Pages

Monday, May 14, 2012

The Coming Fiscal Collapse of California

by: Steve Frank
Steve Frank
Please mark January 1, 2013 on your calendar.  That will be an historic day for the State of California.
Unless things change, President Obama will give us a $494 billion tax increase, nationwide.  That day ends the Bush tax cuts, the AMT patch and starts the massive, first stage, of Obamacare tax increases.
In California, that will be the first day of the ten billion dollar per year transfer of funds from one business to another, with billions also going to government, for the scam of the century, “Cap and Trade”.  This does not clean one little bit of our air, just moves the dirty air around.  That is ten billion.

Then, if passed, that will be the first day of the Brown/union $10 billion per year tax increase.  If it passes, families and businesses in California will transfer $10 billion a year to government—causing a loss of jobs in the private sector, forcing more businesses to move out of State.
If it fails, government will have to cut ten billion per year, or go into debt and deficit by that amount.  This will cause the cutting of thousands of government jobs and programs (which might save the State).
At the same time, if it passes, the Munger $10 billion per year going to “education” will transfer that money from families and businesses to union run government schools—with no reforms of the failed government school system.  Because of the massive collapse of the pension system, already insolvent, most of the new tax money will go to bail out CalSTRS, not into the classroom or quality education.

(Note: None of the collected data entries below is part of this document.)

DFT results

- ordered Sn0.5Si0.5C (No. 186): PET-MAD-S 1.6 (machine-learned potential) arithmetic mean of the Voigt and Reuss shear moduli 120.9 GPa, E_Hill 294.7 GPa, C11 341.5 GPa, C12 105.3 GPa, C13 64.11 GPa, C33 422.4 GPa
- Cs2NaBiF6 (No. 123): PET-MAD-S 1.6 (machine-learned potential) arithmetic mean of the Voigt and Reuss shear moduli 21.65 GPa, E_Hill 54.14 GPa, C11 111.0 GPa, C12 20.99 GPa, C13 15.28 GPa, C33 39.83 GPa
- B5NP2As2 (No. 160): PET-MAD-S 1.6 (machine-learned potential) arithmetic mean of the Voigt and Reuss shear moduli 106.3 GPa, E_Hill 263.4 GPa, C11 285.3 GPa, C12 151.3 GPa, C13 50.02 GPa, C33 440.1 GPa
- gamma-trisilicon tetranitride (No. 227): PET-OMat-S (machine-learned potential) arithmetic mean of the Voigt and Reuss shear moduli 248.9 GPa, E_Hill 585.8 GPa, C11 524.9 GPa, C12 190.9 GPa, C44 325.2 GPa, Poisson's ratio (Hill) 0.177 [experiment: shear modulus = 247.5 GPa (cubic spinel (gamma), ceramic, Brillouin scattering), Young's modulus = 583.8 GPa (cubic spinel (gamma), ceramic, Brillouin scattering), Poisson's ratio = 0.28 (γ, 298 K)]
- NiCu (No. 123), on the lattice of AuCu: MACE-MPA-0 (machine-learned potential) arithmetic mean of the Voigt and Reuss shear moduli 15.06 GPa, E_Hill 36.08 GPa, C11 41.92 GPa, C12 11.98 GPa, C13 33.87 GPa, C33 43.30 GPa [experiment: Cu0.5Ni0.5 (alloy, Fm-3m): Young's modulus = 200 GPa (film, homogeneous annealed foil, (111) texture, in-plane, microtensile test)]
- ordered PbHf0.5Ti0.5O3 (No. 225): SevenNet-0 (machine-learned potential) arithmetic mean of the Voigt and Reuss shear moduli 57.84 GPa, E_Hill 155.8 GPa, C11 287.8 GPa, C12 109.8 GPa, C44 43.03 GPa, Poisson's ratio (Hill) 0.346
- HfTi2C3 (P-3m1): MACE-MPA-0 (machine-learned potential) arithmetic mean of the Voigt and Reuss shear moduli 189.8 GPa, E_Hill 455.4 GPa, C11 488.6 GPa, C12 117.2 GPa, C13 140.7 GPa, C33 503.2 GPa
- CaCdSnH2 (P3m1): PBEsol arithmetic mean of the Voigt and Reuss shear moduli 19.44 GPa, E_Hill 50.81 GPa, C11 84.09 GPa, C12 53.54 GPa, C13 25.99 GPa, C33 47.21 GPa
- WMo6 (No. 69): PET-OMat-S (machine-learned potential) arithmetic mean of the Voigt and Reuss shear moduli 115.4 GPa, E_Hill 300.6 GPa, Poisson's ratio (Hill) 0.302, longitudinal sound velocity vl (polycrystalline) 5.985 km s⁻¹, transverse wave speed cT in a polycrystalline solid 3.186 km s⁻¹, Debye temperature from elastic constants 421.9 K
- NaCl-type potassium hydride: PBE arithmetic mean of the Voigt and Reuss shear moduli 10.74 GPa, E_Hill 25.75 GPa, C11 29.77 GPa, C12 6.49 GPa, C44 10.18 GPa
- TlInPAs (Pmm2): PET-OMat-S (machine-learned potential) arithmetic mean of the Voigt and Reuss shear moduli 24.04 GPa, E_Hill 61.45 GPa, Poisson's ratio (Hill) 0.278, longitudinal sound velocity vl (polycrystalline) 3.595 km s⁻¹, transverse wave speed cT in a polycrystalline solid 1.994 km s⁻¹, Debye temperature from elastic constants 214.8 K
- Cd2ZnS3 (No. 156): Stillinger-Weber (force field) arithmetic mean of the Voigt and Reuss shear moduli 40.12 GPa, E_Hill 101.8 GPa, C11 133.5 GPa, C12 45.36 GPa, C13 42.76 GPa, C33 133.5 GPa
- ruthenium diphosphide (No. 58), on the lattice of RuAs2: PET-OMAD-S (machine-learned potential) arithmetic mean of the Voigt and Reuss shear moduli 92.17 GPa, E_Hill 208.9 GPa, Poisson's ratio (Hill) 0.133, longitudinal sound velocity vl (polycrystalline) 6.333 km s⁻¹, transverse wave speed cT in a polycrystalline solid 4.119 km s⁻¹, Debye temperature from elastic constants 527.0 K
- Cd2HgSe3 (P3m1): LDA (remark: doubtful) arithmetic mean of the Voigt and Reuss shear moduli 14.45 GPa, E_Hill 39.94 GPa, C11 80.83 GPa, C12 47.64 GPa, C13 41.14 GPa, C33 85.80 GPa
- Pd3Fe (No. 221), on the lattice of Ni3Fe: MACE-MPA-0 (machine-learned potential) arithmetic mean of the Voigt and Reuss shear moduli 190.8 GPa, E_Hill 518.2 GPa, C11 776.3 GPa, C12 525.2 GPa, C44 252.6 GPa, Poisson's ratio (Hill) 0.358
- CsCl-type CoFe: MACE-MPA-0 (machine-learned potential) arithmetic mean of the Voigt and Reuss shear moduli 111.7 GPa, E_Hill 285.1 GPa, C11 311.9 GPa, C12 162.3 GPa, C44 146.2 GPa, Poisson's ratio (Hill) 0.276
- CdZnTe2 (P-4m2): Stillinger-Weber (force field) arithmetic mean of the Voigt and Reuss shear moduli 19.91 GPa, E_Hill 52.41 GPa, C11 81.92 GPa, C12 28.26 GPa, C13 35.47 GPa, C33 66.72 GPa
- ZrRu3C (No. 221): PET-OMat-S (machine-learned potential) arithmetic mean of the Voigt and Reuss shear moduli 162.9 GPa, E_Hill 401.2 GPa, C11 474.8 GPa, C12 136.2 GPa, C44 158.8 GPa, Poisson's ratio (Hill) 0.232
- La2MnCoSi2 (No. 115): SevenNet-0 (machine-learned potential) arithmetic mean of the Voigt and Reuss shear moduli 21.14 GPa, E_Hill 57.26 GPa, C11 102.1 GPa, C12 45.63 GPa, C13 57.06 GPa, C33 71.79 GPa
- beta-trigermanium tetranitride (No. 176): PET-OMAD-S (machine-learned potential) arithmetic mean of the Voigt and Reuss shear moduli 78.66 GPa, E_Hill 206.5 GPa, C11 292.7 GPa, C12 152.7 GPa, C13 92.65 GPa, C33 396.0 GPa [experiment: Ge3N4 (γ, spinel, Fd-3m): shear modulus = 141 GPa (nanoindentation)]
- LuB6 (Pm-3m): PET-MAD-S 1.6 (machine-learned potential) arithmetic mean of the Voigt and Reuss shear moduli 63.06 GPa, E_Hill 168.3 GPa, C11 433.5 GPa, C12 37.02 GPa, C44 21.75 GPa, Poisson's ratio (Hill) 0.334
- In2NS (No. 166): PET-OMat-S (machine-learned potential) arithmetic mean of the Voigt and Reuss shear moduli 42.22 GPa, E_Hill 109.3 GPa, C11 144.2 GPa, C12 63.06 GPa, C13 56.49 GPa, C33 159.4 GPa
- Ga4HfO8 (No. 12): MACE-MPA-0 (machine-learned potential) arithmetic mean of the Voigt and Reuss shear moduli 62.41 GPa, E_Hill 163.0 GPa, Poisson's ratio (Hill) 0.306, longitudinal sound velocity vl (polycrystalline) 6.025 km s⁻¹, transverse wave speed cT in a polycrystalline solid 3.187 km s⁻¹, Debye temperature from elastic constants 461.1 K
- ordered CdS0.25Se0.25Te0.5 (No. 6): PBEsol arithmetic mean of the Voigt and Reuss shear moduli 14.06 GPa, E_Hill 38.34 GPa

So far Munger has given $8 million to tax you $120 billion over twelve years.  She has pledged to spend whatever it takes—and she is a billionaire.
Also, for January 1, 2013 if it passes, is a new one billion tax on business by “closing” loopholes (really tax credits to create jobs).  That is one billion less for businesses to expand or create jobs.  The billionaire behind this measure promised to spend $20 million of his own money to pay this job killer.
Businesses see all these financial disasters and are looking at moving to another State (many have gone to business friendly Texas), stop expanding or closing down.  Even if all these measures fail, and I expect they will, business understands they are the target of an out of control Democrat/union run State.

Add to this disaster the fact that we owe the Feds $10 billion for bailing out our unemployment system—and need to borrow more, since it is again about to be insolvent.  In September we will have to pay the Feds $492 million, just for the interest on the loan—and that comes from our General Fund.
Both CalPRS and CalSTRS are insolvent, with hundreds of billions of unfunded liabilities  Worse, they are claiming a 7.5% return on equity.  They know that is a lie.  CalPRS last year had a 2.3% return.  CalSTRS for the last six months of 2011 had a “return” of a negative 3.4%.

The difference between the predicted return and the actual is the amount of ADDED unfunded liabilities of the systems.  If they were private companies the Federal  government would take them over.
California has an admitted unemployment rate of over 11%, while the real rate (including the discouraged, those who have lost benefits, those who are underemployed) is really over 20%.  Thanks to the increased pension demands (CalPRS is demanding an extra $213 million from local government) local government is cutting back on services and personnel)

Did I mention that California, when ALL is counted, is headed toward another real deficit, year to year, of $40 billion?  The seven years of Arnold gave us a total of $200 billion in deficits.
January 1, 2013 is the tipping point for the financial collapse of the “Late, Great, State of California.”
Local government is nickel and diming families and businesses at the same time.  Los Angeles has decided to add $40,000 to the cost of opening a new grocery store by mandating a “cart” retrieval system.  Get a parking meter ticket in LA?  The cost is $73—or more.

San Diego, a bankrupt city, is debating adding hundreds of thousands to the “arts” community. Currently the city cutting cops and parks is paying more than $7.7 million for the arts.
Yet, with this fiscal collapse, Gov. Brown is still demanding we spend $200 billion on a choo choo train—yet refuses to tell us where the money will come from.  He wants us to start building it with the financing in place.  So far, only government has financed this loser.
Defeating the tax increases on the November ballot is mandatory.  But, that will not end the problem.  Until Sacramento gets serious and ends its relationship with special interests like unions, agrees to drill for oil to gain revenues and jobs, expect the complete fiscal collapse of California the first quarter of 2013.  It will start on New Years Day—and that will give you a hangover.